The NFO is an open-ended exchange-traded fund designed to mirror the performance of the Nifty Smallcap 100 Total Return Index. Its primary aim is to provide investors with returns that closely correspond to the performance of this index, subject to tracking error. The scheme achieves this by investing in the same stocks and in the same proportion as the index. Investors can buy or sell units on the NSE or BSE like any listed share, ensuring liquidity. The fund carries no exit load and requires a minimum investment of ₹1,000 during the NFO period. As a passively managed fund, it does not involve active stock selection; instead, it tracks the index’s composition through systematic rebalancing.

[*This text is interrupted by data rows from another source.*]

Calculated properties

Ga3P2N (Cc), +2% uniaxial strain along [100] / PET-MAD-S 1.6 (machine-learned potential) / V/N 17.0 Å3/atom
PbCaHf2O6 (I-42m) / MACE-MPA-0 (machine-learned potential) / V/N 13.7 Å3/atom
cubic RuCu (Pm-3m, cubic) / DFT (PBEsol) / V/N 12.4 Å3/atom
rhombohedral Ga2PSb (R3m, rhombohedral), -3% equibiaxial strain in (0001) / DFT (r2SCAN) / V/N 23.3 Å3/atom
tetragonal AuReO4 (I4_1/a, tetragonal) / PBEsol+U / V/N 13.3 Å3/atom
orthorhombic BaSrZr2O6 (Amm2, orthorhombic) / DFT (PBEsol) / V/N 14.4 Å3/atom
monoclinic InVAs2I2 (Cm, monoclinic) / vdW-DF-cx / V/N 28.4 Å3/atom
rhombohedral InGaSe2 (R3m, rhombohedral) / PET-MAD-S 1.6+D3(BJ) (machine-learned potential) / V/N 26.7 Å3/atom
tetragonal HgTlAlTe4 (I-4, tetragonal) / PET-OMAD-S (machine-learned potential) / V/N 33.0 Å3/atom
monoclinic MgZnO2 (Cm, monoclinic), +3% equibiaxial strain in (001) / rigid-ion Morse (force field) / V/N 12.1 Å3/atom
fluorite cadmium difluoride (Fm-3m, cubic), -3.6% equibiaxial strain in (001) / MACE-MPA-0 (machine-learned potential) / V/N 13.2 Å3/atom [experiment: unstrained CdF2 (Fm-3m): volume 13.03 Å³/atom (diffraction)]
CdZnTe2 (P3m1) / bond-order (force field) / V/N 30.7 Å3/atom
tetragonal tungstia (P4/ncc, tetragonal) / PET-OMat-S (machine-learned potential) (remark: doubtful) / V/N 14.3 Å3/atom [experiment: volume 13.74 Å³/atom (diffraction)]
In2GaN3 (P3m1) / DFT (PBEsol) / V/N 14.1 Å3/atom
tetragonal Al2AgCuCl8 (P-4, tetragonal) / DFT (PBE) / V/N 29.1 Å3/atom
rock salt baria (Fm-3m, cubic) / DFT (r2SCAN) / V/N 21.3 Å3/atom
Mg2PdZn (P4/mmm) / DFT (PBE) / V/N 17.0 Å3/atom
cubic AlB3As4 (P-43m, cubic) / DFT (PBEsol) / V/N 15.9 Å3/atom
hexagonal SiGeO4 (P6_3mc, hexagonal) / SevenNet-0+D3(BJ) (machine-learned potential) / V/N 19.0 Å3/atom
monoclinic TaMoS2Se2 (Pm, monoclinic) / PBE+D3(BJ) / V/N 19.0 Å3/atom
orthorhombic Ga3PAs2 (Imm2, orthorhombic) / DFT (r2SCAN) / V/N 21.9 Å3/atom
rhombohedral ScGaO3 (R32, rhombohedral), 16 GPa / DFT (PBE) / V/N 10.3 Å3/atom
rhombohedral InAlSb2 (R3m, rhombohedral), 8 GPa / DFT (PBE) / V/N 29.2 Å3/atom
tetragonal FeMnCdPb (P4mm, tetragonal) / DFT (PBEsol) / V/N 17.4 Å3/atom
trigonal Si2GeSn (P3m1, trigonal) / SevenNet-l3i5 (machine-learned potential) / V/N 24.7 Å3/atom
monoclinic tungsten sulfide selenide (Cm, monoclinic), -1% equibiaxial strain in (001) / PBE+D3(BJ) / V/N 18.4 Å3/atom
CoAl2O4 (Fd-3m), -2.4% uniaxial strain along [110] / PET-OMat-S (machine-learned potential) / V/N 9.7 Å3/atom
B2 MnPd, +2% [001] uniaxial strain / PET-OMat-S (machine-learned potential) / V/N 15.2 Å3/atom [experiment: unstrained MnPd (Pm-3m): volume 15.63 Å³/atom (diffraction)]
trigonal NiPt (P3m1, trigonal), ISPIN = 1 / revPBE / V/N 13.8 Å3/atom
monoclinic VAl3O6 (Pc, monoclinic) / PBE+U / V/N 9.3 Å3/atom
hexagonal cadmium monosulfide (P6_3mc, hexagonal) / DFT (PBEsol) / V/N 24.8 Å3/atom [experiment: CdS (F-43m): volume 24.81 Å³/atom (diffraction)]
hexagonal YCo4C (P6/mmm, hexagonal) / DFT (PBE) / V/N 12.1 Å3/atom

DFT results

With r2SCAN meta-GGA, we obtain for Mg3Rh4B2 (No. 10) a magnetization M of 0.00 μB per atom.

With rev-vdW-DF2, we obtain for Ba2CaO3 (No. 164) a magnetization M of 0.00 μB per atom.

Calculations on CuAlOTe (No. 129) with HSE06 hybrid DFT yield a magnetization M of 0.00 μB per atom.

Calculations on NbAs (niobium arsenide) (No. 109) with r2SCAN meta-GGA yield a magnetization M of 0.00 μB per atom.

With r²SCAN+rVV10, we obtain for InZr3N2 (No. 194) a magnetization M of 0.00 μB per atom.

Calculations on Fe3GaSi2 (No. 191) with r2SCAN meta-GGA yield a magnetization M of 0.00 μB per atom.

Calculations on LaZn5 (No. 191) with r²SCAN+rVV10 yield a magnetization M of 0.00 μB per atom.

With r²SCAN+rVV10, we obtain for Zr3TiO (No. 221) a magnetization M of 0.00 μB per atom.

With DFT (PBEsol), we obtain for W7Mo (No. 166) a magnetization M of 0.00 μB per atom.

Calculations on InIrO4 (No. 65) with r2SCAN meta-GGA yield a magnetization M of 0.00 μB per atom.

With r2SCAN meta-GGA, we obtain for YPt2Al2 (No. 129) a magnetization M of 0.00 μB per atom.

With r2SCAN meta-GGA, we obtain for Nd2BiO (No. 129) (remark: 4f moments left out) a magnetization M of 0.00 μB per atom.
DFT results

| formula | symmetry | system | functional | remark | result |
|---|---|---|---|---|---|
| Cs2IrOCl5 | Cmcm | Se substituting for O, 1 in 4 | PBEsol | doubtful: two programs disagree under PBEsol | total magnetization of the cell 8 μB |
| V₄O₃F₅ | Imm2, no. 44 | Zr replacing vanadium (Zr_V) (next to 3 F and 3 O), 1 in 12 | PBEsol | - | total magnetization of the cell 26 μB; largest atomic spin magnetic moment 2.055 μB |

InAl₂P₂As (Imm2, orthorhombic) by DFT (PBEsol) (remark: without LO-TO splitting) → top zone-centre optical mode 415 cm⁻¹
LaYO₃ (P3m1, trigonal), keeping the LaScO₃ lattice by GW (G0W0 from PBEsol) → calculated min. direct gap 6.151 eV
cubic perovskite PbSnO3 (Pm-3m), started as Pmmm by DFT-LDA → calculated VBM–CBM gap 1.81 eV; vs observed: PbSnO3 (Fd-3m): band gap 2.8 eV (powder, UV-vis diffuse reflectance)
Li2NaAs (Fm-3m) by DFT-LDA → low-frequency dielectric constant 15.1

DFT results

trirutile Ta2VO6, collinear AFM, moments changing sign from one (001) plane to the next; DFT (PBEsol); magnetic moment 0.00 μB per atom
NaLiHgTe2 in P-4m2; PET-OMAD-S (machine-learned potential); shear modulus (Hill average) 11.76 GPa; Young's modulus (Hill average) 31.08 GPa; elastic constant C11 47.22 GPa; elastic constant C12 15.02 GPa; elastic constant C13 22.87 GPa; elastic constant C33 45.17 GPa
TaP in P-6m2, hexagonal; PET-OMat-S (machine-learned potential); elastic constant C44 192.7 GPa; Poisson's ratio (Hill average) 0.236; longitudinal speed of sound in a polycrystal 5.760 km/s; transverse speed of sound in a polycrystal 3.387 km/s; elastic Debye temperature 444.1 K
Nb2O5 in Pbam, orthorhombic; SevenNet-0 (machine-learned potential); volume 18.9 Å³ per atom; vs measured: Nb2O5 (C2/c): volume = 11.91 Å³/atom (diffraction)
paraelectric LiNbO3; PBE+rVV10L; formation energy -2.51 eV per atom; vs measured: LiNbO3 (hexagonal, R3c): formation enthalpy = -2.8299 eV/atom (298 K)
InBN2 in P3m1; GW (G0W0 from PBE); calculated band gap 1.60 eV
PbSiGe2 in P3m1, trigonal; DFT (PBEsol); formation energy 0.23 eV per atom
LaPtInSi2 in Pmm2, orthorhombic; DFT (PBE); lattice constant a 4.375 Å; lattice constant b 4.532 Å; lattice constant c 10.39 Å; density 8.139 g/cm³; mean distance to the nearest neighbour 2.662 Å; shortest distance from Si to its first shell of neighbours 2.430 Å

Key Features of Zerodha Nifty Smallcap 100 ETF

  • Opening Date: August 25, 2025
  • Closing Date: September 05, 2025
  • Exit Load: Nil
  • Minimum Investment: ₹1,000 and in multiples of ₹100 thereafter

Objective of Zerodha Nifty Smallcap 100 ETF

The objective of the Zerodha Nifty Smallcap 100 ETF is to generate returns equivalent to the Nifty Smallcap 100 Total Return Index by investing in the same stocks and in the same proportion as the index. However, there is no guarantee or assurance of achieving this objective, as performance may vary due to market conditions and tracking errors.

Investment Strategy of Zerodha Nifty Smallcap 100 ETF

  • The Zerodha Nifty Smallcap 100 ETF will follow a passive management style by replicating the Nifty Smallcap 100 Index.
  • Portfolio rebalancing will be done regularly to align with changes in the index.
  • A portion of funds may be invested in debt and money market instruments to meet liquidity requirements.
  • Use of derivatives will be primarily for hedging and portfolio balancing.
  • The scheme aims to minimise tracking error through efficient execution and risk control.

Risks Associated with the NFO

  • Market Risk: Equity prices in the small-cap segment are volatile and sensitive to economic and political developments.
  • Liquidity Risk: Units may not always have active trading volumes, impacting the ability to buy or sell at desired prices.
  • Tracking Error Risk: Returns may deviate from the index due to expenses, cash holdings, or execution differences.
  • Regulatory Risk: Changes in SEBI or exchange rules may affect fund operations.
  • Valuation Risk: Units may trade at a premium or discount to NAV, influenced by demand and supply.
  • Passive Management Risk: The scheme cannot take defensive positions in a falling market, as it mirrors the index.

Risk Mitigation Strategy of Zerodha Nifty Smallcap 100 ETF

The Zerodha Nifty Smallcap 100 ETF employs systematic risk management practices to limit exposure to key risks. The fund manager aims to reduce tracking error by maintaining low cash balances and ensuring timely rebalancing in line with index changes. Liquidity risks are managed by engaging market makers for smooth trading on exchanges. Credit risk in debt investments is minimised through rigorous issuer analysis, while derivatives are used conservatively for hedging. Continuous monitoring by an independent risk management division ensures alignment with SEBI guidelines and internal thresholds.

What Type of Investor Should Invest in Zerodha Nifty Smallcap 100 ETF?

  • Investors seeking long-term capital growth from exposure to small-cap companies.
  • Those comfortable with high risk and volatility in pursuit of higher returns.
  • Investors prefer a passive investment strategy that tracks a benchmark index.
  • Individuals looking to diversify portfolios with small-cap equity exposure.

Where Will Zerodha Nifty Smallcap 100 ETF Invest?

  • Equity and equity-related instruments of companies included in the Nifty Smallcap 100 Index.
  • Debt and money market instruments, including listed debt securities and TREPS.
  • Certificates of Deposit (CDs) are issued by scheduled commercial banks and financial institutions.
  • Derivatives, used primarily for hedging and portfolio balancing.